Copper stands at the forefront of materials driving the global transition to renewable energy and is a valued material for various important applications. For the first time, this paper presents an environmentally sustainable approach for recovering metallic copper through photocatalytic processes on a pilot scale, avoiding the energy-intensive conventional techniques. The study is focused on the selective photocatalytic reduction of copper(II) to either copper(I) or zerovalent copper (Cu(0)) based on the reaction conditions. This entire process does not involve strong acids or bases or any hazardous chemicals but needs only light and simple photocatalysts such as zinc oxide (ZnO) and poly(o-phenylenediamine)/zinc oxide (POPD/ZnO). A raceway pond reactor (RPR) was used to scale up the process in deionized water (DW), tap water (TW), and seawater (SW) using ZnO. Thermodynamic considerations were used to predict the reduction of Cu(II) to Cu(I) {Cu(II)/Cu(I) (+0.153 V)} and Cu(0){Cu(II)/Cu(0) (+0.337 V), Cu(I)/Cu(0) (+0.521 V)}. Formic acid served as a sacrificial reagent, while chloride ions modulated the reaction pathways and products at pH 6.5. The copper speciation of Cu(II), Cu(I), and Cu(0) was analyzed using X-ray diffraction (XRD), fluorescence spectroscopy (FS), laser-induced breakdown spectroscopy (LIBS), energy-dispersive X-ray spectroscopy (EDX), and flame atomic absorption spectroscopy (FAAS).

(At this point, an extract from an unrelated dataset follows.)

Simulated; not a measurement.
{"formula": "Cs2PdSb2", "space_group": "Cmcm", "property": "Seebeck coefficient against doping and temperature", "of": {"carriers": "electrons"}, "method": {"name": "Boltzmann equation at a constant relaxation time, on HSE06's bands with spin–orbit coupling, as our own script fitted them to its levels and r²SCAN's", "program": "The DFT code and BoltzTraP2 26.3.1", "known_error": "In our tests on 16 doped crystals with gaps under 1 eV in r²SCAN, it missed 66 measured coefficients by 20 μV/K in the median, and nine in ten by under 70."}, "notes": ["BoltzTraP2 interpolated the bands from 411 k-points that symmetry leaves distinct, and misses further points near the edges by about 4 meV.", "In an intermetallic compound of a transition metal, HSE06 can make the gap far too wide.", "Each mass is that of one parabolic band with as many electrons and the same conductivity or Seebeck coefficient. Those are of the electrons alone, and count the undoped crystal's own among them.", "The values without an axis are for grains of all orientations side by side.", "While one sign of carrier conducts, the coefficient depends on how the relaxation time changes with energy, and not on its length. The second set of values has scattering in proportion to the density of states, which in doped crystals missed measurements by more, nearly always falling short, and sometimes had the wrong sign.", "The highest power factor is sought among the dopings of 10¹⁷ to 10²¹ per cm³ that give the coefficient the carriers' own sign, and leave the Fermi level within 0.5 eV of the gap.", "Doping only moves the Fermi level in the static crystal's bands, which is crude at 10²¹ per cm³. Phonon drag and polarons are left out, and whether the crystal can be so doped or so heated isn't calculated.", "The remaining notes are on the crystal's structure and ground state.", "Without spin–orbit coupling, a narrow gap in r²SCAN+rVV10 of a compound of Sb, Te, Hg or Tl can be too wide as well as too narrow."], "caution": "Some of these results are doubtful; see the notes after them.", "values": {"net_doping_per_cm3": [1e+18, 1e+19, 1e+20, 1e+21], "seebeck_coefficient_microvolt_per_K": {"300 K": [-574, -377, -193, -62], "600 K": [-673, -475, -281, -110], "900 K": [-679, -523, -326, -139]}, "seebeck_coefficient_with_scattering_by_density_of_states_microvolt_per_K": {"300 K": [-504, -308, -130, -52], "600 K": [-615, -418, -229, -88], "900 K": [-654, -478, -285, -114]}, "seebeck_coefficient_by_axis_microvolt_per_K": {"a": {"300 K": [-585, -388, -205, -66], "600 K": [-683, -485, -290, -110], "900 K": [-704, -526, -329, -136]}, "b": {"300 K": [-538, -340, -152, -51], "600 K": [-632, -435, -242, -103], "900 K": [-570, -498, -305, -140]}, "c": {"300 K": [-569, -372, -188, -55], "600 K": [-667, -470, -276, -114], "900 K": [-660, -524, -328, -148]}}, "conductivity_over_relaxation_time_1e18_per_ohm_m_s": {"300 K": [0.039, 0.39, 3.7, 29], "600 K": [0.033, 0.33, 3.2, 29], "900 K": [0.032, 0.3, 3.0, 27]}, "conductivity_over_relaxation_time_by_axis_1e18_per_ohm_m_s": {"a": {"300 K": [0.068, 0.68, 6.6, 60], "600 K": [0.063, 0.63, 6.3, 59], "900 K": [0.063, 0.59, 5.9, 55]}, "b": {"300 K": [0.018, 0.18, 1.5, 6.3], "600 K": [0.011, 0.11, 1.0, 6.6], "900 K": [0.0096, 0.085, 0.82, 6.6]}, "c": {"300 K": [0.031, 0.31, 2.9, 20], "600 K": [0.025, 0.25, 2.5, 21], "900 K": [0.025, 0.23, 2.2, 21]}}, "undoped_seebeck_coefficient_microvolt_per_K": {"600 K": -342, "900 K": -247}, "undoped_seebeck_coefficient_with_scattering_by_density_of_states_microvolt_per_K": {"600 K": -639, "900 K": -447}, "undoped_seebeck_coefficient_by_axis_microvolt_per_K": {"a": {"600 K": -658, "900 K": -531}, "b": {"600 K": 265, "900 K": 291}, "c": {"600 K": -120, "900 K": -57}}, "undoped_conductivity_over_relaxation_time_1e18_per_ohm_m_s": {"600 K": 0.00011, "900 K": 0.0099}, "undoped_conductivity_over_relaxation_time_by_axis_1e18_per_ohm_m_s": {"a": {"600 K": 0.00017, "900 K": 0.016}, "b": {"600 K": 5.5e-05, "900 K": 0.0051}, "c": {"600 K": 9.4e-05, "900 K": 0.0089}}, "undoped_carriers_of_each_sign_per_cm3": {"600 K": 2100000000000000.0, "900 K": 2.1e+17}, "fermi_level_above_the_conduction_band_bottom_eV": {"300 K": [-0.11, -0.05, 0.02, 0.16], "600 K": [-0.28, -0.16, -0.03, 0.15], "900 K": [-0.46, -0.29, -0.1, 0.13]}, "conductivity_mass_in_electron_masses": {"300 K": [0.72, 0.72, 0.76, 0.97], "600 K": [0.85, 0.85, 0.87, 0.98], "900 K": [0.93, 0.93, 0.94, 1.0]}, "seebeck_mass_in_electron_masses": {"300 K": [1.9, 1.9, 1.9, 2.1], "600 K": [2.0, 2.0, 2.0, 2.0], "900 K": [1.9, 1.9, 1.9, 1.8]}, "highest_power_factor_over_relaxation_time_1e10_W_per_m_K2_s": {"300 K": 15, "600 K": 38, "900 K": 55}, "doping_at_that_power_factor_per_cm3": {"300 K": 3e+20, "600 K": 6e+20, "900 K": 7e+20}, "seebeck_coefficient_at_that_power_factor_microvolt_per_K": {"300 K": -133, "600 K": -149, "900 K": -166}, "gap_of_these_bands_eV": 1.23}, "structure": {"cell": {"a": 7.532, "b": 15.06, "c": 6.772}, "sites": [["Cs", "4c", 0, 0.1988, 0.25], ["Cs", "4c", 0, 0.6036, 0.25], ["Pd", "4a", 0, 0, 0], ["Sb", "8g", 0.1851, 0.8992, 0.25]], "relaxed_in": "r²SCAN+rVV10", "starting_structure": "a calculated one from the Materials Project"}, "ground_state": {"method": "r²SCAN+rVV10", "program": "dft", "energy_above_hull_meV_per_atom": 0, "magnetic_order": "none"}, "notes_on_the_results": {"notes": ["The bands are r²SCAN's, corrected by a fit to HSE06's own levels at 50 k-points. Near the edges the fit misses a point that is left out of it by about 16 meV, on average.", "The bands have a gap of 1.23 eV, against a gap of 0.95 eV in r²SCAN with spin–orbit coupling.", "Within 0.3 eV of their bottom, the conduction bands have minima at a point near k = (0.55, 0.02, 0.3) (4 valleys), at Γ (one valley, 0.14 eV higher) and at the zone-boundary point k = (0.5, 0.5, 0) (one valley, 0.18 eV higher). Here k is in the reciprocal axes of the conventional cell. Near the valence band's top the fit misses one of HSE06's own levels by 54 meV. Valleys with a barrier of under 15 meV between them count as one.", "The undoped crystal's own electrons and holes change the coefficient by 10 μV/K or more up to 10¹⁸ per cm³ at 900 K, and the second set's often at heavier doping and lower temperature too. Those values hang on the gap, and on giving electrons and holes the same relaxation time.", "The undoped values hang on the gap, and the coefficient above all on the assumption that electrons and holes have the same relaxation time. At 600 K they hold only for a perfect crystal, since a real one's defects can outnumber so few carriers. At 600 K the coefficient can be tens of μV/K off, since the sums count no state over 18 kT from the Fermi level. At 300 K the gap is too wide for the sums to give them."]}, "run_times": {"this_property": ["r²SCAN single point, 2 runs (10 atoms): 10 s (36 k-points) and 14 s (96 k-points) on 4 vCPUs (AMD EPYC).", "r²SCAN single point with band energies, 3 runs (10 atoms, 36 k-points): from 14 s (bands at 34 k-points) to 28 s (bands at 45 k-points) on 4 vCPUs (AMD EPYC), summing to 66 s.", "r²SCAN+SOC single point with band energies, 10 runs (10 atoms, 36 k-points): from 11 s (bands at 8 k-points) to 43 s (bands at 79 k-points) on 16 vCPUs (AMD EPYC), summing to 5.1 min.", "Gaussian-process model of a hybrid's correction to the bands, 4 runs: 2 to 3 s each on 4 vCPUs, summing to 11 s.", "HSE06+SOC single point with band energies, 6 runs (10 atoms, 3×3×3 k-mesh, light settings): from 59 s (bands at 6 k-points) to 91 s (bands at 9 k-points) on 32 vCPUs (AMD EPYC), summing to 8.1 min.", "BoltzTraP2, band interpolation and Boltzmann transport (10 atoms, 9 bands, 411 irreducible k-points): 9 s on 4 vCPUs (AMD EPYC).", "BoltzTraP2, band interpolation and search for valleys (10 atoms, 9 bands, 411 irreducible k-points): 6 s on 4 vCPUs (Intel Xeon).", "Together these used 5.8 vCPU-hours."]}}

"Si", "Si", "Si", "Si", "Si", "Si", "C", "C", "C", "C", "C", "C", "C", "C", "Si", "Si", "Si", "Si", "Si", "Si", "Si", "Si", "C", "C", "C", "C", "C", "C", "C", "C", "Si", "Si", "Si", "Si", "Si", "Si", "Si", "Si", "C", "C", "C", "C", "C", "C", "C", "C", "Si", "Si", "Si", "Si", "Si", "Si", "Si", "Si", "C", "C", "C", "C", "C", "C", "C", "C", "Si", "Si", "Si", "Si", "Si", "Si", "Si", "Si", "Ni", "Ni", "Ni", "Ni", "Ni", "Ni", "Ni", "Ni", "P", "Ni", "P", "Ni", "P", "P", "P", "Ni", "Ni", "Ni", "Ni", "Ni", "Ni", "Ni", "Ni", "P", "P", "P", "Ni", "Ni", "Ni", "Ni", "Ni", "Ni", "P", "P", "P", "Ni", "Ni", "Ni", "Ni", "Ni", "Ni", "P", "P", "P", "Ni", "Ni", "Ni", "Ni", "Ni", "Ni"], "cartesian_positions_angstrom": [[1.236, 9.017, -15.66], [1.182, 5.664, -15.653], [1.085, 2.416, -15.424], [5.521, 7.251, -15.28], [5.641, 4.079, -15.242], [4.78, 0.104, -14.79], [1.091, 0.4, -14.846], [2.105, 4.065, -14.485], [2.095, 7.287, -14.526], [4.483, 5.457, -13.871], [4.239, 8.878, -13.818], [4.032, 1.684, -13.554], [0.394, 9.015, -13.627], [0.102, 2.34, -13.382], [2.947, 10.592, -12.88], [4.111, 3.568, -12.634], [0.184, 5.048, -12.66], [5.055, 7.202, -12.677], [2.72, 5.624, -12.592], [0.796, 0.32, -12.666], [1.055, 7.164, -12.565], [1.792, 3.561, -12.363], [2.898, 8.228, -12.228], [3.071, -0.005, -10.564], [4.597, 2.757, -10.461], [4.625, 7.918, -10.476], [0.047, 0.039, -10.449], [6.145, 5.296, -10.385], [3.065, 5.337, -10.357], [1.513, 7.936, -10.33], [1.574, 2.737, -10.264], [4.618, 0.917, -9.922], [3.086, 8.878, -9.83], [6.142, 8.903, -9.84], [1.578, 0.915, -9.802], [4.62, 6.19, -9.728], [6.146, 3.544, -9.71], [1.509, 6.195, -9.687], [3.098, 3.585, -9.646], [4.615, 0.901, -7.95], [3.081, 8.876, -7.911], [6.145, 8.889, -7.914], [1.556, 0.894, -7.895], [4.616, 6.211, -7.852], [6.147, 3.553, -7.837], [1.525, 6.207, -7.83], [3.092, 3.567, -7.805], [4.612, 9.783, -7.297], [1.541, 9.769, -7.285], [0.002, 1.764, -7.267], [3.091, 1.773, -7.254], [3.075, 7.11, -7.248], [6.144, 7.124, -7.241], [4.627, 4.449, -7.198], [1.535, 4.437, -7.204], [3.077, 7.11, -5.353], [4.614, 9.774, -5.377], [3.084, 1.77, -5.356], [4.62, 4.445, -5.326], [-0.003, 7.116, -5.35], [1.539, 9.768, -5.373], [-0.0, 1.769, -5.362], [1.536, 4.441, -5.329], [4.614, 6.223, -4.713], [-0.001, 8.889, -4.729], [4.617, 0.884, -4.724], [0.002, 3.544, -4.711], [1.537, 6.222, -4.716], [3.078, 8.885, -4.731], [1.54, 0.886, -4.73], [3.078, 3.547, -4.714], [4.614, 6.215, -2.832], [0.0, 8.879, -2.832], [4.614, 0.888, -2.832], [0.0, 3.552, -2.832], [1.538, 6.215, -2.832], [3.076, 8.879, -2.832], [1.538, 0.888, -2.832], [3.076, 3.552, -2.832], [6.152, 5.327, -2.209], [1.538, 7.991, -2.209], [0.0, 0.0, -2.209], [1.538, 2.664, -2.209], [3.076, 5.327, -2.209], [4.614, 7.991, -2.209], [3.076, 10.655, -2.209], [4.614, 2.664, -2.209], [6.152, 5.327, -0.315], [1.538, 7.991, -0.315], [0.0, 0.0, -0.315], [1.538, 2.664, -0.315], [3.076, 5.327, -0.315], [4.614, 7.991, -0.315], [3.076, 10.655, -0.315], [4.614, 2.664, -0.315], [4.614, 6.215, 0.315], [0.0, 8.879, 0.315], [4.614, 0.888, 0.315], [0.0, 3.552, 0.315], [1.538, 6.215, 0.315], [3.076, 8.879, 0.315], [1.538, 0.888, 0.315], [3.076, 3.552, 0.315], [4.614, 6.215, 2.203], [0.0, 8.879, 2.203], [4.614, 0.888, 2.203], [0.0, 3.552, 2.203], [1.538, 6.215, 2.203], [3.076, 8.879, 2.203], [1.538, 0.888, 2.203], [3.076, 3.552, 2.203], [3.076, 7.103, 2.826], [4.614, 9.767, 2.826], [3.076, 1.776, 2.826], [4.614, 4.44, 2.826], [0.0, 7.103, 2.826], [1.538, 9.767, 2.826], [0.0, 1.776, 2.826], [1.538, 4.44, 2.826], [3.074, 7.104, 4.715], [4.61, 9.767, 4.721], [3.075, 1.766, 4.727], [4.614, 4.432, 4.716], [-0.001, 7.104, 4.712], [1.535, 9.767, 4.719], [-0.002, 1.767, 4.728], [1.538, 4.432, 4.72], [4.614, 6.21, 5.335], [-0.003, 8.882, 5.346], [4.611, 0.879, 5.377], [-0.001, 3.541, 5.359], [1.536, 6.212, 5.338], [3.07, 8.881, 5.355], [1.536, 0.88, 5.373], [3.078, 3.539, 5.354], [4.614, 6.206, 7.21], [1.532, 6.209, 7.215], [6.145, 8.882, 7.228], [3.08, 3.533, 7.239], [0.001, 3.537, 7.247], [3.064, 8.883, 7.244], [1.534, 0.876, 7.272], [4.61, 0.875, 7.278], [3.073, 5.314, 7.821], [4.609, 7.982, 7.822], [0.0, 5.317, 7.838], [1.519, 7.985, 7.843], [1.543, 2.654, 7.887], [4.617, 2.649, 7.902], [-0.002, 10.641, 7.918], [3.067, -0.004, 7.926], [3.082, 5.313, 9.692], [4.605, 7.972, 9.692], [0.001, 5.328, 9.721], [1.502, 7.985, 9.728], [1.555, 2.668, 9.782], [4.619, 2.652, 9.811], [-0.007, 10.631, 9.841], [3.059, -0.008, 9.854], [4.611, 6.196, 10.297], [1.545, 6.212, 10.312], [3.055, 8.833, 10.335], [0.014, 3.576, 10.386], [3.094, 3.571, 10.411], [6.11, 8.836, 10.428], [4.615, 0.868, 10.484], [1.517, 0.909, 10.494], [1.779, 6.316, 12.161], [3.218, 8.402, 12.146], [4.438, 6.278, 12.169], [0.108, 3.66, 12.247], [3.134, 3.701, 12.312], [5.868, 8.647, 12.342], [4.653, 0.786, 12.384], [1.362, 1.246, 12.385], [0.021, 6.71, 13.489], [1.55, 4.609, 13.576], [3.19, 1.873, 13.591], [0.141, 10.418, 13.619], [4.796, 4.578, 13.636], [3.975, 9.665, 13.727], [1.698, 8.488, 13.744], [5.842, 2.151, 13.758], [2.123, 0.148, 14.449], [3.957, 7.147, 14.665], [1.833, 6.536, 14.783], [2.946, 4.97, 15.633], [5.088, 9.404, 15.712], [5.1, 5.596, 15.767], [5.0, 2.082, 15.784], [0.389, 3.82, 15.718], [0.525, 0.448, 15.971], [0.294, 7.59, 15.889], [2.818, 9.359, 16.03], [2.732, 2.013, 16.05], [4.219, 7.492, 17.086], [4.394, 0.368, 17.175], [4.331, 3.742, 17.106], [2.003, 7.648, 17.288], [2.121, 0.37, 17.477], [2.01, 3.76, 17.212], [6.166, 9.241, 17.83], [6.212, 2.147, 17.82], [6.051, 5.682, 17.773], [3.067, 9.33, 18.688], [3.054, 2.067, 18.66], [2.731, 5.704, 18.199], [5.207, 7.458, 18.971], [5.13, 0.34, 19.19], [5.315, 3.897, 18.992], [1.284, 7.513, 19.287], [1.182, 0.373, 19.435], [1.349, 3.877, 19.266], [3.608, 7.518, 20.465], [3.511, 0.346, 20.719], [3.674, 4.032, 20.362], [1.936, 9.266, 20.69], [2.029, 2.15, 20.659], [2.114, 5.717, 20.403], [5.809, 9.124, 20.424], [5.893, 2.229, 20.547], [5.928, 5.667, 20.396], [1.287, 7.344, 21.74], [1.08, 0.41, 21.962], [1.35, 4.037, 21.791]]}}, {"contact_face": "(0001)", "contact_strains_percent": [5.9, 5.9], "area_angstrom2": 32.8, "formula": "C32Ni27P12Si34", "electron_barrier_eV": 2.41, "hole_barrier_eV": 0.73, "interface_energy_J_per_m2": 1.43, "rough_electron_barrier_at_the_opposite_face_eV": 1.63, "k_mesh": [6, 6, 1], "largest_force_eV_per_angstrom": 0.109, "relaxation_settled": true, "thickest_mixed_layer_angstrom": 0.0, "contact_atoms": 39, "contact_atoms_over_3.6_angstrom_from_the_semiconductors": 26, "structure_from_the_learned_potential": {"lattice_angstrom": [[6.152, 0.0, 0.0], [3.076, 5.327, 0.0], [1.536, -2.667, 34.549]], "species": ["P", "P", "Ni", "Ni", "Ni", "Ni", "Ni", "Ni", "P", "P", "Ni", "Ni", "Ni", "P", "Si", "Si", "Si", "Si", "C", "C", "C", "C", "Si", "Si", "Si", "Si", "C", "C", "C", "C", "Si", "Si", "Si", "Si", "C", "C", "C", "C", "Si", "Si", "Si", "Si", "C", "C", "C", "C", "Si", "Si", "Si", "Si", "C", "C", "C", "C", "Si", "Si", "Si", "Si", "C", "C", "C", "C", "Si", "Si", "Si", "Si", "C", "C", "C", "C", "Si", "Si", "Si", "Si", "C", "C", "C", "C", "Si", "Ni", "Ni", "Ni", "Si", "P", "Ni", "Ni", "Ni", "Ni", "Ni", "Ni", "P", "P", "Ni", "P", "Ni", "Ni", "P", "Ni", "Ni", "P", "Ni", "Ni", "P", "Ni", "Ni"], "cartesian_positions_angstrom": [[6.152, 1.783, -15.638], [6.15, 5.335, -15.688], [7.527, 3.533, -15.667], [3.948, 2.099, -15.661], [3.904, 5.043, -15.662], [5.458, 3.632, -14.157], [4.89, 0.249, -14.156], [1.945, 1.462, -14.16], [3.074, 3.558, -14.11], [6.15, 1.786, -12.655], [3.825, 5.049, -12.666], [3.987, 2.165, -12.664], [7.565, 3.465, -12.66], [6.148, 5.337, -12.601], [3.142, 5.325, -10.43], [7.662, 2.725, -10.43], [4.579, 2.614,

The “first copper coin” was produced solely through 100% solar energy-driven photocatalysis. With an 80% recovery rate of Cu(0), our approach demonstrates a proof of concept for efficient copper recovery from wastewater, the mining industry, and e-waste. These findings offer valuable insights for further exploration of solar-driven metal recovery processes, underscoring the potential of solar energy in fostering sustainable industrial practices.